[Brief 1] According to the article on smart navigation, which nautical publisher is Lucy Wilson from?
[Brief 2] List every item that the smart navigation article, in its sentence starting "Most of us navigate using", says people use to navigate.

[Text shown]

- - - -

SMART NAVIGATION
Most of us navigate using MFDS, phones and tablets, or even drones. But can electronic backups be a substitute for paper navigation? Ali Wood investigates
With reliable electronics, are paper charts still necessary?
Marine electronics have advanced rapidly in the past decade. Chart tables have shrunk or disappeared entirely, and gone are the various bits of kit showing GPS, radar and AIS on separate screens. Most cruising sailors these days will have a marine electronic station with one central multifunction display (MFD) repeated around the boat. And if the battery fails, there are always phones and tablets for backup – at least for as long as you can keep them charged. So does this mean paper charts are redundant?
‘It’s an interesting topic,’ says Lucy Wilson of nautical publisher Imray. ‘Our paper charts certainly aren’t in decline, but the kind of products people want are changing. Large sheet sales are steady but we’re increasing the range of small format charts and packs.’
Imray is also getting more demand for Print on Demand (POD) charts, suggesting that people want up-to-date charts without having to hand-correct them.
Clearly, skippers still want charts for passage planning – even the most sophisticated chartplotter is limited by the size of its screen – but at sea, electronic charts are king.

- - - -

[Records]
Calculated properties

half-Heusler BiPdLu
functional: r²SCAN
density: 11.25 g/cm³
mean distance to the nearest neighbour: 2.864 Å
lattice constant a: 6.615 Å
mean distance from the Pd site to its 8 nearest neighbours: 2.864 Å
expt.: a = 6.565 Å (half-Heusler (MgAgAs type), powder X-ray diffraction)

BP (P63/mmc)
functional: rVV10
density: 2.096 g/cm³
mean distance to the nearest neighbour: 1.858 Å
lattice constant a: 3.219 Å
lattice constant c: 7.379 Å
mean distance from the P site to its 3 nearest neighbours: 1.858 Å
expt.: BP (cubic, F-43m): density 2.97 g/cm³ (theoretical density)

GaInY<sub>2</sub>S<sub>6</sub> (P-6m2, hexagonal)
functional: r²SCAN
density: 3.880 g/cm³
mean distance to the nearest neighbour: 2.531 Å
lattice constant a: 4.226 Å
lattice constant c: 15.35 Å
mean distance from the Y site to its 6 nearest neighbours: 2.773 Å

rock-salt TiN (Fm-3m, cubic), under biaxial strain of +0.75% in the (001) plane
functional: GGA-PBE
density: 5.303 g/cm³
mean distance to the nearest neighbour: 2.116 Å
shortest distance from N to its first shell of neighbours: 2.116 Å
longest distance from N to its first shell of neighbours: 2.140 Å
strain normal to the (001) plane: -0.357 %
expt.: unstrained TiN (cubic (fcc), Fm-3m): density 5.4 g/cm³

BAl<sub>2</sub>P<sub>3</sub> (P3m1, trigonal)
functional: GGA-PBEsol
density: 2.501 g/cm³
mean distance to the nearest neighbour: 2.168 Å
lattice constant a: 3.637 Å
lattice constant c: 9.142 Å
mean distance from the P site to its first shell of neighbours: 2.235 Å

SiZr<sub>3</sub>O<sub>8</sub> (P-4m2, tetragonal)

- - - -

[Written answer 1] Imray

[Written answer 2] MFDS, phones, tablets, drones